A key part of the redefinition of “woke” involved the rhetorical device of demonizing. Demonizing is portraying the target as evil, corrupt, dangerous, or threatening. This can be done in the usual three ways: selective demonizing, hyperbolic demonizing, or fictional demonizing. Selective demonizing is when some true negative fact about the target is focused on to the exclusion of other facts about the target. Hyperbolic demonizing involves greatly exaggerating a negative fact about the target. Fictional demonizing is simply lying about the target. For example, “critical race theory” (which now falls under “woke”) originally referred to a law school level theory about the impact of race in the law. But, in addition to being made into a Balloon Man, it has also been demonized as something awful. Likewise for the other terms that now fall under “woke.” The defense against demonizing is to critically examine such claims to see if they are plausible or not.
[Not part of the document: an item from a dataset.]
0.4231], ["N", 0.6667, 0.8333, 0.4231], ["N", 0.5, 0.0, 0.4231], ["N", 0.6667, 0.3333, 0.4231], ["N", 0.8333, 0.6667, 0.4231], ["N", 0.8333, 0.1667, 0.4231], ["Ga", 0.0, 0.5, 0.3809], ["Ga", 0.1667, 0.8333, 0.3809], ["Ga", 0.0, 0.0, 0.3809], ["Ga", 0.1667, 0.3333, 0.3809], ["Ga", 0.3333, 0.6667, 0.3809], ["Ga", 0.3333, 0.1667, 0.3809], ["Ga", 0.5, 0.5, 0.3809], ["Ga", 0.6667, 0.8333, 0.3809], ["Ga", 0.5, 0.0, 0.3809], ["Ga", 0.6667, 0.3333, 0.3809], ["Ga", 0.8333, 0.6667, 0.3809], ["Ga", 0.8333, 0.1667, 0.3809], ["N", 0.1667, 0.6667, 0.3671], ["N", 0.3333, 1.0, 0.3671], ["N", 0.1667, 0.1667, 0.3671], ["N", 0.3333, 0.5, 0.3671], ["N", 0.5, 0.8333, 0.3671], ["N", 0.5, 0.3333, 0.3671], ["N", 0.6667, 0.6667, 0.3671], ["N", 0.8333, 1.0, 0.3671], ["N", 0.6667, 0.1667, 0.3671], ["N", 0.8333, 0.5, 0.3671], ["N", 0.0, 0.8333, 0.3671], ["N", 1.0, 0.3333, 0.3671], ["H", 0.3333, 1.0, 0.3451], ["H", 0.1667, 0.1667, 0.3451], ["H", 0.3333, 0.5, 0.3451], ["H", 0.5, 0.8333, 0.3451], ["H", 0.6667, 0.6667, 0.3451], ["H", 0.6667, 0.1667, 0.3451], ["H", 0.8333, 0.5, 0.3451], ["H", 0.0, 0.8333, 0.3451], ["H", 1.0, 0.3333, 0.3451], ["Ga", 0.9993, 0.4978, 0.9974], ["Ga", 0.1688, 0.8336, 0.9994], ["Ga", 0.0056, 0.0037, 0.001], ["Ga", 0.1674, 0.3333, 0.9985], ["Ga", 0.3338, 0.6648, 0.9996], ["Ga", 0.3382, 0.1695, 0.9994], ["Ga", 0.5002, 0.4983, 0.0006], ["Ga", 0.6677, 0.8328, 0.0019], ["Ga", 0.4994, 0.9963, 0.9995], ["Ga", 0.6671, 0.3343, 0.0007], ["Ga", 0.8354, 0.6663, 0.002], ["Ga", 0.8384, 0.169, 0.0004], ["N", 0.1661, 0.6651, 0.0127], ["N", 0.3347, 0.0001, 0.0133], ["N", 0.1723, 0.1698, 0.0134], ["N", 0.3325, 0.4996, 0.0135], ["N", 0.5001, 0.8313, 0.0139], ["N", 0.5021, 0.3325, 0.0146], ["N", 0.6685, 0.6669, 0.0144], ["N", 0.8353, 0.0012, 0.014], ["N", 0.6674, 0.1653, 0.0131], ["N", 0.8355, 0.4993, 0.0137], ["N", 0.0039, 0.8342, 0.0141], ["N", 0.0018, 0.3355, 0.0138], ["Ga", 0.1661, 0.666, 0.0552], ["Ga", 0.3334, 0.0002, 0.0556], ["Ga", 0.1681, 0.168, 0.0556], ["Ga", 0.3326, 0.4997, 0.0555], ["Ga", 0.4995, 0.8329, 0.056], ["Ga", 0.5001, 0.333, 0.0562], ["Ga", 0.6666, 0.6663, 0.0563], ["Ga", 0.8338, 0.0006, 0.0561], ["Ga", 0.6667, 0.1664, 0.0556], ["Ga", 0.8342, 0.4996, 0.0559], ["Ga", 0.0011, 0.8337, 0.0561], ["Ga", 0.0007, 0.3344, 0.0556], ["N", 0.0, 0.5, 0.0698], ["N", 0.1667, 0.8333, 0.0698], ["N", 0.0, 0.0, 0.0698], ["N", 0.1667, 0.3333, 0.0698], ["N", 0.3333, 0.6667, 0.0698], ["N", 0.3333, 0.1667, 0.0698], ["N", 0.5, 0.5, 0.0698], ["N", 0.6667, 0.8333, 0.0698], ["N", 0.5, 0.0, 0.0698], ["N", 0.6667, 0.3333, 0.0698], ["N", 0.8333, 0.6667, 0.0698], ["N", 0.8333, 0.1667, 0.0698], ["Ga", 0.0, 0.5, 0.112], ["Ga", 0.1667, 0.8333, 0.112], ["Ga", 0.0, 0.0, 0.112], ["Ga", 0.1667, 0.3333, 0.112], ["Ga", 0.3333, 0.6667, 0.112], ["Ga", 0.3333, 0.1667, 0.112], ["Ga", 0.5, 0.5, 0.112], ["Ga", 0.6667, 0.8333, 0.112], ["Ga", 0.5, 0.0, 0.112], ["Ga", 0.6667, 0.3333, 0.112], ["Ga", 0.8333, 0.6667, 0.112], ["Ga", 0.8333, 0.1667, 0.112], ["N", 0.1667, 0.6667, 0.1258], ["N", 0.3333, 1.0, 0.1258], ["N", 0.1667, 0.1667, 0.1258], ["N", 0.3333, 0.5, 0.1258], ["N", 0.5, 0.8333, 0.1258], ["N", 0.5, 0.3333, 0.1258], ["N", 0.6667, 0.6667, 0.1258], ["N", 0.8333, 1.0, 0.1258], ["N", 0.6667, 0.1667, 0.1258], ["N", 0.8333, 0.5, 0.1258], ["N", 0.0, 0.8333, 0.1258], ["N", 1.0, 0.3333, 0.1258], ["Ga", 0.1667, 0.6667, 0.168], ["Ga", 0.3333, 1.0, 0.168], ["Ga", 0.1667, 0.1667, 0.168], ["Ga", 0.3333, 0.5, 0.168], ["Ga", 0.5, 0.8333, 0.168], ["Ga", 0.5, 0.3333, 0.168], ["Ga", 0.6667, 0.6667, 0.168], ["Ga", 0.8333, 1.0, 0.168], ["Ga", 0.6667, 0.1667, 0.168], ["Ga", 0.8333, 0.5, 0.168], ["Ga", 0.0, 0.8333, 0.168], ["Ga", 1.0, 0.3333, 0.168], ["N", 0.0, 0.5, 0.1818], ["N", 0.1667, 0.8333, 0.1818], ["N", 0.0, 0.0, 0.1818], ["N", 0.1667, 0.3333, 0.1818], ["N", 0.3333, 0.6667, 0.1818], ["N", 0.3333, 0.1667, 0.1818], ["N", 0.5, 0.5, 0.1818], ["N", 0.6667, 0.8333, 0.1818], ["N", 0.5, 0.0, 0.1818], ["N", 0.6667, 0.3333, 0.1818], ["N", 0.8333, 0.6667, 0.1818], ["N", 0.8333, 0.1667, 0.1818], ["Ga", 0.0, 0.5, 0.224], ["Ga", 0.1667, 0.8333, 0.224], ["Ga", 0.0, 0.0, 0.224], ["Ga", 0.1667, 0.3333, 0.224], ["Ga", 0.3333, 0.6667, 0.224], ["Ga", 0.3333, 0.1667, 0.224], ["Ga", 0.5, 0.5, 0.224], ["Ga", 0.6667, 0.8333, 0.224], ["Ga", 0.5, 0.0, 0.224], ["Ga", 0.6667, 0.3333, 0.224], ["Ga", 0.8333, 0.6667, 0.224], ["Ga", 0.8333, 0.1667, 0.224], ["N", 0.1667, 0.6667, 0.2377], ["N", 0.3333, 1.0, 0.2377], ["N", 0.1667, 0.1667, 0.2377], ["N", 0.3333, 0.5, 0.2377], ["N", 0.5, 0.8333, 0.2377], ["N", 0.5, 0.3333, 0.2377], ["N", 0.6667, 0.6667, 0.2377], ["N", 0.8333, 1.0, 0.2377], ["N", 0.6667, 0.1667, 0.2377], ["N", 0.8333, 0.5, 0.2377], ["N", 0.0, 0.8333, 0.2377], ["N", 1.0, 0.3333, 0.2377], ["H", 0.3333, 1.0, 0.2597], ["H", 0.1667, 0.1667, 0.2597], ["H", 0.3333, 0.5, 0.2597], ["H", 0.5, 0.8333, 0.2597], ["H", 0.6667, 0.6667, 0.2597], ["H", 0.6667, 0.1667, 0.2597], ["H", 0.8333, 0.5, 0.2597], ["H", 0.0, 0.8333, 0.2597], ["H", 1.0, 0.3333, 0.2597], ["O", 0.6256, 0.617, 0.81], ["O", 0.6632, 0.9938, 0.9115], ["O", 0.3439, 0.5313, 0.8072], ["Sn", 0.1965, 0.3996, 0.7813], ["Hf", 0.3248, 0.4947, 0.8879], ["Sn", 0.3395, 0.0069, 0.9353], ["O", 0.5444, 0.1857, 0.8031], ["O", 0.9709, 0.6489, 0.6924], ["Sn", 0.2238, 0.7286, 0.7853], ["N", 0.667, 0.9968, 0.6944], ["N", 0.3759, 0.8119, 0.8161], ["O", 0.9666, 0.1864, 0.8965], ["Hf", 0.9575, 0.8054, 0.6704], ["Hf", 0.6433, 0.2285, 0.8757], ["N", 0.215, 0.2472, 0.757], ["O", 0.7792, 0.1755, 0.8588], ["O", 0.8227, 0.1609, 0.6451], ["Sn", 0.0496, 0.0949, 0.7328], ["O", 0.1641, 0.8068, 0.8575],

The right has also been scapegoating wokeness by blaming it for problems that it did not cause. The most recent example is the bizarre efforts of some conservatives to blame the collapse of Silicon Valley Bank on wokeness. As would be expected, no serious person gives this any credence since the bank collapsed for the usual reasons we have seen over and over. Presumably this is intended to misdirect people from the real causes (a Red Herring) and to “prove” that wokeness is really bad. While not the most absurd thing pushed by the right, Americans should feel both insulted and offended by this latest attempt at deceit. After all, even the slightest reflection on the matter would show that the idea that a major bank failed because of wokeness is absurd. As such, unless these people think that their base is onboard with their lies, they clearly think their base is ignorant and stupid.
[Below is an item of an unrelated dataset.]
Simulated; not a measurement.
{"formula": "Eu2MgSi2O7", "space_group": "P-42_1m", "property": "effective masses", "method": {"name": "r²SCAN without spin–orbit coupling or phonons, as the bare bands' conductivity masses, averaged over each edge's carriers at 300 K", "program": "The DFT code and BoltzTraP2 26.3.1", "known_error": "We have no test on magnets or on bands as narrow as its holes', whose masses depend strongly on the functional, and whose real carriers often hop as small polarons."}, "notes": ["A carrier's mass is the harmonic mean over directions.", "The distance to the next band is the least at one k-point, among the states within 0.1 eV of the edge.", "A density-of-states mass is that of one band with both spins which would hold as many carriers.", "Spin–orbit coupling on its heavy atoms can change the masses markedly.", "The moments are held in their order, which a real crystal may have lost at 300 K. Another order, even of nearly the same energy, can halve or double a heavy mass.", "Values are capped at 50 mₑ. A heavier mass is only rough, and the interpolation's noise can make it far too light.", "r²SCAN puts europium's filled 4f states too high, so the holes here may be theirs where a real crystal's aren't.", "The remaining notes are on the crystal's structure and ground state.", "r²SCAN can make the volume of a compound of divalent Eu 5% too small.", "r²SCAN puts europium's filled 4f states too high, so the real gap may be much wider than r²SCAN's.", "r²SCAN can choose the wrong magnetic order, or give one to a crystal that really has none."], "caution": "Some of these results are doubtful; see the notes after them.", "values": {"electron_mass_mₑ": 0.52, "electron_masses_by_direction_mₑ": {"in the ab plane": 0.49, "along c": 0.56}, "electron_density_of_states_mass_mₑ": 0.33, "effective_density_of_conduction_states_at_300_K_per_cm3": 4.7e+18, "conduction_bottom_at": "Γ", "distance_to_the_next_conduction_band_of_its_spin_eV": 1.45, "distance_to_the_conduction_bottom_of_the_other_spin_eV": 0.29, "hole_mass_mₑ": "over 50", "hole_masses_by_direction_mₑ": {"in the ab plane": "over 50", "along c": "over 50"}, "hole_density_of_states_mass_mₑ": "over 50", "valence_top_at": "Z", "distance_to_the_next_valence_band_of_its_spin_eV": 0.0, "distance_to_the_valence_top_of_the_other_spin_eV": "over 3"}, "structure": {"cell": {"a": 7.999, "c": 5.15}, "sites": [["Eu", "4e", 0.1644, 0.6644, 0.4912], ["Mg", "2a", 0, 0, 0], ["Si", "4e", 0.3608, 0.8608, 0.0557], ["O", "2c", 0, 0.5, 0.8395], ["O", "4e", 0.359, 0.859, 0.744], ["O", "8f", 0.0795, 0.1896, 0.801]], "relaxed_in": "r²SCAN", "starting_structure": "a measured one from the Crystallography Open Database"}, "ground_state": {"method": "r²SCAN", "program": "dft", "energy_above_hull_meV_per_atom": 0, "magnetic_order": "ferromagnetic", "kind_of_order_is_decided_in_this_method": false}, "notes_on_the_results": {"notes": ["The valence band comes within 0.02 eV of its top at Γ too.", "Holes, whose edge lies at Z: 510 mₑ in the ab plane and 1100 along c, with a harmonic mean of 620. Their band comes within 0.02 eV of that edge at Γ, where the gap counts as direct. Their density-of-states mass, that of one band with both spins which would hold as many carriers as all their valleys do, is 67 mₑ. Three bands of one spin meet at the edge. The other spin's edge lies about 4.96 eV lower.", "The gap of these bands, 0.16 eV, is well under HSE06's, 2.24, so their edges may be other states than the real ones, or have other shapes.", "The remaining notes are on the crystal's structure and ground state.", "The magnetic order is undecided, since the lowest states are too close to rank with confidence.", "The gap depends on the order: in r²SCAN and on the same k-points, another state, with opposed spins and no net moment, has a gap that is 0.12 eV wider."]}, "run_times": {"this_property": ["r²SCAN single point with band energies, 5 runs (24 atoms, 128 k-points, spin-polarised): from 34 s (bands at 27 k-points) to 2.2 min (bands at 320 k-points) on 16 vCPUs, summing to 6.5 min.", "BoltzTraP2, band interpolation and Boltzmann transport (24 atoms, 30 bands, 104 irreducible k-points): 7 s on 4 vCPUs (AMD EPYC).", "Together these used 1.7 vCPU-hours."]}}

Some of what is included under the redefinition of “woke” includes dog whistles. One version of the dog whistle is to use coded language such that its true (and usually controversial or problematic) meaning is understood by your intended audience but not understood by the general population. This is analogous to how slang terms and technical terms work; you need to know the special meanings of the terms to understand what is being said. Another version of the dog whistle is a form of innuendo. A word or phrase is used to suggest or imply something (usually negative). If you do not know the special meanings or the intended implication, you are excluded, often intentionally so. For example, “Critical Race Theory” has been assimilated into “woke” but the phrase is now a dog whistle.
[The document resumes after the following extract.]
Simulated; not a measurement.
{"formula": "LaYRu4P4", "space_group": "P4/mmm", "property": "phonon spectrum", "method": {"name": "harmonic phonons by finite displacements in r²SCAN", "program": "The DFT code for the forces and phonopy 4.13 for the interpolation, with our own scripts for the force constants and sums", "known_error": "In our tests on crystals that r²SCAN makes metals without moments, the entropy at 298 K was typically 2% from the measured one and at worst 13% too low (13 crystals), the highest optical frequency at Γ, without any longitudinal shift, typically 4% and at worst 14% (14), and the zone's boundary wasn't tested."}, "notes": ["The force constants are from frozen waves at 7 distinct wavevectors, on a superlattice that is at least 11 Å across.", "The electrons are smeared by 0.15 eV, which weakens any anomaly that comes from the Fermi surface.", "The sums over the modes are given whether or not the crystal survives to each temperature, and leave out anharmonicity, thermal expansion and the electrons' part.", "The k-points can move a metal's low modes far: in our tests a denser mesh raised one by half in one metal, and made a large imaginary one real in another.", "An instability that the Fermi surface causes between the calculated wavevectors could be missed, as could a weak one to a uniform strain.", "The Debye temperature is that of a Debye spectrum with the same mean frequency, and can lie far from the usual one, which rests on the sound waves.", "The dispersion's lines are in the reciprocal axes of the conventional cell, and run from Γ up to the wave that doubles the primitive cell. A point with * is interpolated, which is least sure for the lowest branches, and can make a real mode imaginary."], "values": {"has_imaginary_modes": false, "highest_frequency_cm-1": 405, "optical_frequencies_at_gamma_cm-1": [74, 74, 79, 79, 111, 115, 126, 126, 149, 168, 172, 222, 222, 229, 229, 324, 325, 325, 336, 336, 348, 361, 361, 362, 362, 375, 405], "frequencies_at_zone_boundary_cm-1": {"Z": [38, 38, 54, 54, 63, 77, 87, 87, 122, 126, 126, 149, 166, 168, 221, 221, 231, 231, 318, 329, 329, 333, 333, 342, 362, 362, 362, 362, 389, 397], "R": [65, 80, 100, 104, 107, 116, 121, 130, 147, 156, 176, 177, 181, 187, 226, 227, 227, 231, 311, 323, 336, 342, 342, 342, 351, 352, 360, 364, 378, 397], "X": [80, 80, 89, 96, 105, 118, 122, 131, 149, 157, 174, 177, 183, 187, 225, 227, 228, 233, 313, 323, 336, 341, 344, 347, 352, 352, 354, 366, 377, 397], "M": [87, 87, 96, 107, 107, 107, 107, 137, 138, 138, 172, 173, 175, 180, 207, 208, 214, 221, 325, 336, 341, 341, 342, 342, 349, 354, 397, 397, 402, 402], "A": [93, 93, 95, 95, 102, 115, 115, 134, 134, 137, 172, 173, 176, 177, 201, 206, 219, 224, 328, 337, 341, 341, 344, 344, 346, 351, 395, 395, 405, 405]}, "dispersion_cm-1": {"(ζ, 0, 0)": {"ζ = 0": [0, 0, 0, 74, 74, 79, 79, 111, 115, 126, 126, 149, 168, 172, 222, 222, 229, 229, 324, 325, 325, 336, 336, 348, 361, 361, 362, 362, 375, 405], "ζ = 1/4*": [55, 68, 77, 98, 98, 103, 120, 123, 130, 139, 139, 160, 166, 173, 212, 216, 242, 245, 317, 327, 334, 339, 341, 346, 356, 357, 358, 363, 378, 384], "ζ = 1/2": [80, 80, 89, 96, 105, 118, 122, 131, 149, 157, 174, 177, 183, 187, 225, 227, 228, 233, 313, 323, 336, 341, 344, 347, 352, 352, 354, 366, 377, 397]}, "(ζ, ζ, 0)": {"ζ = 0": [0, 0, 0, 74, 74, 79, 79, 111, 115, 126, 126, 149, 168, 172, 222, 222, 229, 229, 324, 325, 325, 336, 336, 348, 361, 361, 362, 362, 375, 405], "ζ = 1/4*": [70, 76, 84, 100, 102, 103, 108, 115, 142, 151, 155, 159, 185, 189, 226, 226, 230, 232, 312, 325, 332, 334, 337, 346, 357, 362, 364, 368, 388, 390], "ζ = 1/2": [87, 87, 96, 107, 107, 107, 107, 137, 138, 138, 172, 173, 175, 180, 207, 208, 214, 221, 325, 336, 341, 341, 342, 342, 349, 354, 397, 397, 402, 402]}, "(0, 0, ζ)": {"ζ = 0": [0, 0, 0, 74, 74, 79, 79, 111, 115, 126, 126, 149, 168, 172, 222, 222, 229, 229, 324, 325, 325, 336, 336, 348, 361, 361, 362, 362, 375, 405], "ζ = 1/4*": [23, 23, 35, 64, 64, 85, 85, 97, 120, 126, 126, 149, 167, 170, 221, 221, 230, 230, 321, 327, 327, 335, 335, 344, 361, 361, 362, 362, 381, 402], "ζ = 1/2": [38, 38, 54, 54, 63, 77, 87, 87, 122, 126, 126, 149, 166, 168, 221, 221, 231, 231, 318, 329, 329, 333, 333, 342, 362, 362, 362, 362, 389, 397]}}, "density_of_states": {"bin_width_cm-1": 25, "percent_of_modes": [0, 1, 4, 10, 11, 8, 7, 5, 9, 6, 0, 0, 5, 16, 11, 8, 1]}, "mean_frequency_cm-1": 229, "mean_frequency_by_element_cm-1": {"La": 93, "Y": 135, "Ru": 195, "P": 320}, "debye_temperature_of_the_mean_frequency_K": 439, "widest_gap_cm-1": 63, "branch_groups": [{"branches": 18, "range_cm-1": [0, 248], "kinetic_energy_percent": {"Ru": 54, "La": 17, "Y": 17, "P": 13}}, {"branches": 12, "range_cm-1": [311, 405], "kinetic_energy_percent": {"P": 81, "Ru": 19}}], "zero_point_energy_meV_per_atom": 42.5, "vibrational_free_energy_meV_per_atom": {"50 K": 42, "100 K": 40, "200 K": 25, "298 K": 1, "600 K": -113, "1000 K": -322}, "vibrational_entropy_J_per_K_mol_atoms": {"50 K": 2.2, "100 K": 8.0, "200 K": 19.1, "298 K": 27.5, "600 K": 43.8, "1000 K": 56.3}, "isochoric_heat_capacity_J_per_K_mol_atoms": {"50 K": 5.0, "100 K": 12.1, "200 K": 19.5, "298 K": 22.2, "600 K": 24.2, "1000 K": 24.7}, "isochoric_specific_heat_at_298_K_J_per_g_K": 0.293, "mean_on_site_force_constant_N_per_m": {"La": 74, "Y": 102, "Ru": 271, "P": 198}, "rms_displacement_along_one_axis_at_298_K_Å": {"La": 0.084, "Y": 0.077, "Ru": 0.064, "P": 0.07}, "rms_displacement_along_one_axis_at_0_K_Å": {"La": 0.037, "Y": 0.039, "Ru": 0.033, "P": 0.045}, "rms_displacement_by_axis_at_298_K_Å": {"La": {"c": 0.08, "perpendicular to c": 0.086}, "Y": {"c": 0.072, "perpendicular to c": 0.079}, "Ru": {"c": 0.083, "perpendicular to c": 0.052}, "P": {"c": 0.077, "perpendicular to c": 0.066}}}, "structure": {"cell": {"a": 4.028, "c": 10.289}, "sites": [["La", "1a", 0, 0, 0], ["Y", "1d", 0.5, 0.5, 0.5], ["Ru", "4i", 0, 0.5, 0.2688], ["P", "2g", 0, 0, 0.3807], ["P", "2h", 0.5, 0.5, 0.1544]], "relaxed_in": "r²SCAN", "starting_structure": "a guess, made by putting other elements into another crystal's structure, and relaxing or resizing it with learned potentials"}, "ground_state": {"method": "r²SCAN", "program": "dft", "energy_above_hull_meV_per_atom": 0, "magnetic_order": "none"}, "notes_on_the_results": {"notes": ["The zone's boundary is listed only where a wave doubles the cell. The softest mode there has 64% of its kinetic energy on Ru, 19% on P and 16% on Y, and moves the atoms mostly perpendicular to c."]}, "run_times": {"this_property": ["r²SCAN single point (10 atoms, 576 k-points): 31 s on 4 vCPUs (Intel Xeon).", "r²SCAN single point, 40 runs: from 14 s (10 atoms, 576 k-points) to 8.3 min (40 atoms, 144 k-points) on 16 vCPUs, summing to 73 min.", "phonopy, phonon spectrum and thermal properties from given force constants (10 atoms): 2 s on 4 vCPUs (AMD EPYC).", "phonopy, phonon density of states from given force constants (10 atoms): 2 s on 4 vCPUs (AMD EPYC).", "phonopy, phonon dispersion from given force constants (10 atoms): 2 s on 4 vCPUs (AMD EPYC).", "Together these used 19 vCPU-hours."]}}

Interestingly, the term “woke” itself functions as a dog whistle. Since anyone can technically be woke (and straight white men have claimed to be woke), someone using the term as a dog whistle has that all important plausible deniability. The dog whistle aspect of the redefinition is a critical part of weaponizing “woke.” After all, making something into a dog whistle means that:
The vagueness and demonizing enable the term “woke” to reference what could be called a Universal Enemy. This is a rhetorical technique of broadly defining something in negative ways so that it can serve as an enemy for almost anyone. If the universal enemy is successfully created, then the term can be effectively used to persuade people that something (or someone) is bad simply by applying the term. If pushed enough, this can also be a form of Begging the Question: arguing that something is bad by defining it as bad. If people see “woke” as whatever they think is bad and they think that something is woke, then they will think that it is bad—no actual proof needed. A defense against this technique is to recognize that the redefinition of the term is vague (and the product of demonizing) and not fall for the technique. Crudely put, if “woke” just means “bad”, then it is effectively vacuous.
The vagueness of the redefinition of “woke” also allows for assimilation of anything that expresses criticism of “woke”, whether the critic agrees with the redefined term. For example, someone might create a video or blog that is critical of “woke” defined in terms of performative activism or virtue signaling but also believe that people should be alert to injustice and discrimination. But their video or blog can simply be assimilated and used as “evidence” that “woke” is bad. One common tactic used to assimilate is Headlining: using the title of something that seems to support what is being claimed. For example, if the imaginary blog or video was titled “Wokeness is Bad for Justice” then it could be used to “prove” that the redefined wokeness is bad for justice. The defense against this is to check the critic’s definition of “woke.” If they are not using the redefined definition, then their criticism does not automatically apply. In the fictional example given, the creator of the blog or video would presumably not support their work being used that way.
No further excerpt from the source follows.